The debtor must be notified through a writ that the judge has authorized the proceedings. The debtor must then answer the claim within 20 days. If the debtor fails to do so, the judge can render a default judgment depriving the defendant from their right to appeal. Otherwise, the court will invite the parties to attend a mediation proceeding in order to reach an agreement. If an agreement cannot be reached, the parties will present their arguments and evidences. Afterwards, the court will render a decision.
In principle, first instance decisions ought to be rendered within a year, while Courts of Appeal will render these within an additional six months period of time. Nevertheless, in practice, Colombian courts are unreliable, and it can take up to five years to obtain a first instance ruling and ten years for a full disputed lawsuit.
Enforcement of a Legal Decision
Domestic judgments become enforceable when all venues of appeal have been exhausted. Compulsory enforcement occurs through the seizure and auctioning of the debtor’s assets. Nevertheless, collection of the debt from a third party is possible through a garnishment order.
For foreign awards, domestic courts will normally enforce them provided that they have been recognized by the Supreme Court through the exequatur procedure. Colombian courts will not recognize foreign decisions issued in countries which do not recognize Colombian decisions.
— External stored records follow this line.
ML-HSE06 + spin-orbit coupling gives the junction between HgCdS (31.25% Hg) and cadmium sulfide on a (110) GaSb substrate (remark: this method failed a lab check) a VBO (Hg0.3125Cd0.6875S − CdS) of 0.23 eV.
ML-r²SCAN with HSE06 band edges gives Ca_Na in Na2KRbTe2 (P4mm) (remark: further charges may be stable) a (1+/0) defect level above the top of the valence band of 2.84 eV.
ML-r2SCAN gives the (0001) facet of Ni4Mo3C5 (P-6m2) a surface formation energy of 2.13 J m⁻².
ML-r2SCAN predicts that Sc3CuO6 (Ia-3) has a formation energy per atom of -3.00 eV/atom.
ML-r2SCAN gives SnNiO3 (R-3) (remark: without LO-TO splitting) an ω_max(Γ) of 640 cm-1.
ML-r²SCAN+rVV10 predicts that amorphous Y79Sr21 oxide (remark: a learned potential made the glass) has an elastic modulus of 92 GPa.
ML-r²SCAN+rVV10 predicts that Ru2CoSe4 (P1) has a formation energy per atom of -0.35 eV/atom.
ML-r2SCAN gives YRh(BO3)2 (R32) (remark: without LO-TO splitting) an ω_max(Γ) of 1288 cm-1.
ML-r2SCAN gives tungsten-silicon-oxygen-hydrogen glass (31 at.% W, 44 at.% Si, 8 at.% O and 17 at.% H, ρ = 1.943 g/cm³) (remark: a learned potential made the glass) an ε(0) of 13.5.
ML-r²SCAN with HSE06 band edges gives Si_Sb in YSr2SbO6 (P21/c) (remark: further charges may be stable) a (0/1-) defect level above the top of the valence band of 1.66 eV.
ML-r2SCAN gives Mg4MnBi6Pd15Pb2 (P4/mmm) a predicted E_gap of 0.00 eV.
ML-r²SCAN with HSE06 band edges predicts that ScCu2Ga on cadmium telluride (001) (remark: this method failed a lab check) has an Ec − EF at the interface of 0.12 eV.
ML-r2SCAN predicts that the (101) facet of AsOF (P4/nmm) (from the bulk band edges) has a VBM depth below vacuum of 6.82 eV.
ML-r²SCAN+rVV10 gives the (10-11) facet of HfMgBr6 (R-3) a VBM depth below vacuum of 7.27 eV.
ML-r²SCAN with HSE06 band edges predicts that RhIn on indium phosphide (110) (remark: this method failed a lab check) has an Ec − EF at the interface of 0.39 eV.
ML-r2SCAN gives B4SiC4 (P63mc) (remark: without LO-TO splitting) an ω_max(Γ) of 1217 cm-1.
ML-r2SCAN gives Co and Si on each other's sites in CoBe4Si (F-43m) (charge: 0) an E_f (close antisite pair) of 1.65 eV.
ML-HSE06 + spin-orbit coupling predicts that the junction between InAlP (87.5% In) and In0.0625Ga0.9375As0.375Sb0.625 on a (001) GaSb substrate (remark: this method failed a lab check) has a CBO (In0.0625Ga0.9375As0.375Sb0.625 − In0.875Al0.125P) of -0.10 eV.
ML-HSE06 predicts that Si26.4Sc6.9La1.4O65.3 glass (remark: a learned potential made the glass) has a predicted Eg including tail states of 5.75 eV.
ML-r²SCAN with HSE06 band edges predicts that Mg_Ga in NbGaBa2O6 (Fm-3m) (in the growth regime where the defect forms most readily) (remark: further charges may be stable) has a formation energy (EF = Eg/2) of -0.64 eV.
ML-r²SCAN+rVV10 predicts that ErBr3 (Cmcm) has a bulk elastic modulus of 22.7 GPa.
ML-r2SCAN gives Al17.5Hf11.6Mg10.8O60.2 glass (remark: a learned potential made the glass) an ε(0) of 12.2.
ML-r²SCAN+rVV10 gives CaLiPbSnBi6 (P3m1) a formation energy per atom of -0.22 eV/atom.
ML-r²SCAN+rVV10 predicts that the (1-20) facet of Ga2Ra3Ba3B2P8 (P1) (from the bulk band edges) has a VBM depth below vacuum of 3.61 eV.
ML-r²SCAN+rVV10 with HSE06 band edges gives a nickel monosilicide (111) contact to barium orthoplumbate (112) (remark: this method failed a lab check) an Ec − EF at the interface of -0.15 eV.
ML-r²SCAN+rVV10 with HSE06 band edges gives a tantalum phosphide (001) contact to Al4SiC4 (10-10) (remark: this method failed a lab check) an Ec − EF at the interface of 0.61 eV.
ML-r²SCAN with hybrid band edges predicts that amorphous gallium oxide/germanium (remark: a learned potential made the glass; this method failed a lab check) has a conduction-edge offset (Ga2O3 relative to Ge) of 0.29 eV.
ML-r²SCAN and r²SCAN+rVV10 gives RaO (Pm-3m) a static k value of 49.3.
ML-r²SCAN+rVV10 predicts that Ni(111) on MoB2(01−12) (rhombohedral MoB2 structure) (remark: this method failed a lab check) has a reversible work per unit area to separate the interface into two free surfaces of 3.97 J m⁻².
ML-PBEsol predicts that IrZr2Si2 (Immm) has a formation energy per atom of -1.03 eV/atom.
ML-r2SCAN predicts that CuTi(BO3)2 (R-3) has a modulus of rigidity of 80 GPa.
ML-r2SCAN predicts that ScCuPdSn2 (I-4m2) has a predicted E_gap of 0.00 eV.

Insolvency proceedings in Colombia are ruled by the 2006 Colombian Insolvency Act, which sets out reorganizations proceedings and judicial liquidation proceedings.
In cases of insolvency or bankruptcy, the process must be filed with the Superintendencia de Sociedades with the requirements of the law 1116 of 2006. The case will then be assigned to an agent or liquidator, according to the situation of the debtor company.
Out-of Court proceedings
Debtors may discuss debt restructuration agreements with their creditors before becoming insolvent. The final agreement must be validated by an insolvency judge.
The proceedings start by filling of a petition by the debtor, one or more of the creditors, or by the Superintendent. If admitted, the debtor is deemed insolvent and all enforcement claims are stayed. The reorganization plan is submitted by the debtor, and the creditors and the judge must approve it. The court may designate a “promoter” in order to manage the business.
This occurs as a result of a failure to reach a reorganization compromise, or when the debtor has failed to abide by the negotiated terms. It can be requested by the debtor and the creditors. A liquidator is appointed to establish a list of creditors’ claims and to manage the estate’s liquidation.